Tuesday, October 22, 2013

When it comes to India, Pakistan prefers to hold on to delusions

http://www.hindustantimes.com/
The more things change, the more they stay the same. Unfortunately, this applies the best to Pakistan. Pakistan Prime Minister Nawaz Sharif was thought by some to represent a new vision of India-Pakistan relations. So far, evidence for this is hard to find. The Line of Control (LoC) has become more violent and terrorist activity in Kashmir has again reared its head. Mr Sharif has called for the United States to intervene to resolve the Kashmir dispute again, a hoary line that India has heard almost since the time of Independence. Presumably Mr Sharif will also tell this US President Barack Obama when they meet on the former’s State visit to the US. The problem is not that all Pakistani leaders make a similar sort of noise about India. The problem is that the basis for which these original policy positions were formulated by Islamabad-cum-Rawalpindi have disappeared. But the policies remain. The US responded that Kashmir was a bilateral issue between India and Pakistan. Similarly, fomenting violence along the LoC or inside the Valley will not change the ground realities as far as Kashmir’s sovereign future is concerned or shift India’s own policy.
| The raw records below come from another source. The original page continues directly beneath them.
According to r2SCAN meta-GGA, MnCo2Cu2Be2Ga in P4/mmm has a ρ_calc of 7.52 g/cm^3, a decomposition energy (negative if stable) of 70 meV/atom, a cohesive energy of the solid of 4.00 eV/atom and a Fermi-level density of states of 0.25 per eV per atom.

According to r2SCAN+rVV10, SnZrMgO₄ in P2₁/c has a ρ_calc of 5.24 g/cm^3, a decomposition energy (negative if stable) of 90 meV/atom and a cohesive energy of the solid of 6.06 eV/atom.

According to HSE06 hybrid DFT, Sc₄MgPbK₆S₁₂ in P2/m has a ρ_calc of 3.05 g/cm^3.

According to r2SCAN meta-GGA, TcNdAsO in P4/nmm has a ρ_calc of 7.75 g/cm^3, a decomposition energy (negative if stable) of -15 meV/atom and a Fermi-level density of states of 0.30 per eV per atom.

At the r2SCAN+rVV10 level, SnHg₂Cu₂O₅ in P1 shows a ρ_calc of 9.23 g/cm^3, a decomposition energy (negative if stable) of 52 meV/atom, a cohesive energy of the solid of 3.69 eV/atom and a Fermi-level density of states of 0.04 per eV per atom.

At the r2SCAN meta-GGA level, Y2NF3 in P42/mcm shows a ρ_calc of 4.92 g/cm^3, a decomposition energy (negative if stable) of 72 meV/atom and a cohesive energy of the solid of 6.18 eV/atom.

According to r2SCAN meta-GGA, L12 Ni3Pd in Pm-3m has a ρ_calc of 9.99 g/cm^3, a decomposition energy (negative if stable) of 44 meV/atom, a cohesive energy of the solid of 4.48 eV/atom and a Fermi-level density of states of 1.24 per eV per atom.

According to r2SCAN meta-GGA, Cr₃Pt₃Te₄ in Cmmm has a ρ_calc of 8.82 g/cm^3, a decomposition energy (negative if stable) of 540 meV/atom, a cohesive energy of the solid of 3.57 eV/atom and a Fermi-level density of states of 0.51 per eV per atom.

According to r2SCAN meta-GGA, SnZnCuCrVMg in Cmcm has a ρ_calc of 6.27 g/cm^3, a decomposition energy (negative if stable) of 103 meV/atom, a cohesive energy of the solid of 3.14 eV/atom and a Fermi-level density of states of 0.48 per eV per atom.

According to r2SCAN meta-GGA, PtGa2 in P-62m has a ρ_calc of 11.50 g/cm^3, a decomposition energy (negative if stable) of 172 meV/atom, a cohesive energy of the solid of 4.24 eV/atom and a Fermi-level density of states of 0.37 per eV per atom.

According to r2SCAN+U, VPtO₂ in Cmc2₁ has a ρ_calc of 9.85 g/cm^3, a decomposition energy (negative if stable) of 76 meV/atom and a Fermi-level density of states of 0.48 per eV per atom.

At the r2SCAN meta-GGA level, NaTcO₅As in C2/c shows a ρ_calc of 4.67 g/cm^3, a decomposition energy (negative if stable) of -21 meV/atom and a cohesive energy of the solid of 4.72 eV/atom.

At the r2SCAN meta-GGA level, ZnRhYSi in Pnnm shows a ρ_calc of 6.72 g/cm^3, a decomposition energy (negative if stable) of 127 meV/atom, a cohesive energy of the solid of 4.71 eV/atom and a Fermi-level density of states of 0.50 per eV per atom.

At the r2SCAN meta-GGA level, Al₃CoO₆ in R32 shows a ρ_calc of 4.61 g/cm^3, a decomposition energy (negative if stable) of 18 meV/atom and a cohesive energy of the solid of 6.05 eV/atom.

According to r2SCAN meta-GGA, Ca2InGaON2 in Pnma has a ρ_calc of 5.02 g/cm^3 and a cohesive energy of the solid of 4.41 eV/atom.

At the r2SCAN+rVV10 level, HfTiSe3 in R-3 shows a ρ_calc of 7.15 g/cm^3, a decomposition energy (negative if stable) of 17 meV/atom, a cohesive energy of the solid of 5.38 eV/atom and a Fermi-level density of states of 0.31 per eV per atom.

According to r2SCAN+rVV10, TiHf₂O₃ in P-62m has a ρ_calc of 10.66 g/cm^3, a decomposition energy (negative if stable) of 128 meV/atom, a cohesive energy of the solid of 7.29 eV/atom and a Fermi-level density of states of 0.03 per eV per atom.

According to r2SCAN meta-GGA, Ru2IrO5 in C2/m has a ρ_calc of 8.95 g/cm^3, a decomposition energy (negative if stable) of 87 meV/atom, a cohesive energy of the solid of 5.23 eV/atom and a Fermi-level density of states of 0.47 per eV per atom.

According to r2SCAN meta-GGA, ZnVC in P3m1 has a ρ_calc of 6.30 g/cm^3, a decomposition energy (negative if stable) of 325 meV/atom, a cohesive energy of the solid of 4.67 eV/atom and a Fermi-level density of states of 0.27 per eV per atom.

At the r2SCAN+rVV10 level, Pb₂F₃ in Im-3m shows a ρ_calc of 8.32 g/cm^3, a decomposition energy (negative if stable) of 206 meV/atom, a cohesive energy of the solid of 3.90 eV/atom and a Fermi-level density of states of 0.19 per eV per atom.

At the r2SCAN+rVV10 level, Bi2ZrSnS6 in P21/m shows a ρ_calc of 5.37 g/cm^3, a decomposition energy (negative if stable) of 39 meV/atom and a cohesive energy of the solid of 4.14 eV/atom.

At the r2SCAN meta-GGA level, NbMn4Rh3 in P-6m2 shows a ρ_calc of 8.91 g/cm^3, a decomposition energy (negative if stable) of 142 meV/atom, a cohesive energy of the solid of 4.72 eV/atom and a Fermi-level density of states of 0.46 per eV per atom.

According to r2SCAN meta-GGA, AlWNi₂ in P-1 has a ρ_calc of 10.87 g/cm^3, a decomposition energy (negative if stable) of 67 meV/atom, a cohesive energy of the solid of 5.53 eV/atom and a Fermi-level density of states of 0.38 per eV per atom.

At the r2SCAN+rVV10 level, Ga2V3S6 in P-3 (no spin) shows a ρ_calc of 4.46 g/cm^3, a cohesive energy of the solid of 4.30 eV/atom and a Fermi-level density of states of 0.811 per eV per atom.

According to r2SCAN meta-GGA, In₄LaBa in Pmma has a ρ_calc of 6.63 g/cm^3, a decomposition energy (negative if stable) of 47 meV/atom, a cohesive energy of the solid of 3.21 eV/atom and a Fermi-level density of states of 0.65 per eV per atom.

At the r2SCAN meta-GGA level, Ta₂ON₂ in P-4m2 shows a ρ_calc of 13.27 g/cm^3, a decomposition energy (negative if stable) of 117 meV/atom, a cohesive energy of the solid of 7.40 eV/atom and a Fermi-level density of states of 0.16 per eV per atom.

At the r2SCAN meta-GGA level, Ga2Ge7 in R-3m shows a ρ_calc of 5.30 g/cm^3, a decomposition energy (negative if stable) of 18 meV/atom, a cohesive energy of the solid of 3.63 eV/atom and a Fermi-level density of states of 0.06 per eV per atom.

At the r2SCAN+rVV10 level, Nb2SeS2 in C2221 shows a ρ_calc of 5.72 g/cm^3 and a decomposition energy (negative if stable) of 4 meV/atom.

At the r2SCAN meta-GGA level, TaB₆ in R-3m shows a ρ_calc of 7.08 g/cm^3, a decomposition energy (negative if stable) of 76 meV/atom, a cohesive energy of the solid of 6.71 eV/atom and a Fermi-level density of states of 0.08 per eV per atom.

According to r2SCAN+rVV10, PdC in P3 has a ρ_calc of 8.23 g/cm^3, a decomposition energy (negative if stable) of 68 meV/atom, a cohesive energy of the solid of 6.01 eV/atom and a Fermi-level density of states of 0.59 per eV per atom.

According to r2SCAN meta-GGA, Cu4MgO3 in P2/c has a ρ_calc of 5.66 g/cm^3, a decomposition energy (negative if stable) of 62 meV/atom and a cohesive energy of the solid of 4.29 eV/atom.

At the r2SCAN+rVV10 level, MnAg₂Se₃S in Pmn2₁ shows a ρ_calc of 5.64 g/cm^3, a decomposition energy (negative if stable) of 82 meV/atom, a cohesive energy of the solid of 3.30 eV/atom and a Fermi-level density of states of 0.43 per eV per atom.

India declined to shift in that regard in the 1980s when the violence in Kashmir was far greater and India’s economic and military resources were far smaller. It makes little sense for Pakistan to presume that India would be more susceptible to coercion today than it was in the past. Islamabad, in other words, has continued with an India policy that derived from a different international and regional context — and continues to apply it even when both these backdrops have changed and turned against Pakistan. The argument will be made, and with reason, that there have been instances when Pakistan showed a willingness to move away from this straight, narrow and delusional path. Zulfikar Ali Bhutto after the 1971 military defeat agreed to the Shimla Pact. Pervez Musharraf, fearful after the loss of Taliban Afghanistan and the rapid growth of India’s economy, concluded he had to come to a settlement largely on New Delhi’s terms. What was common to both was a Pakistani recognition, however fleeting that it was no match for India on its own and that it had no international partner to redress the imbalance. Today, with India’s economy in the doldrums and China emerging as Pakistan’s new saviour, the sense is Pakistan’s leadership prefers to hold on to the delusions that have made it such a long-standing opponent of India.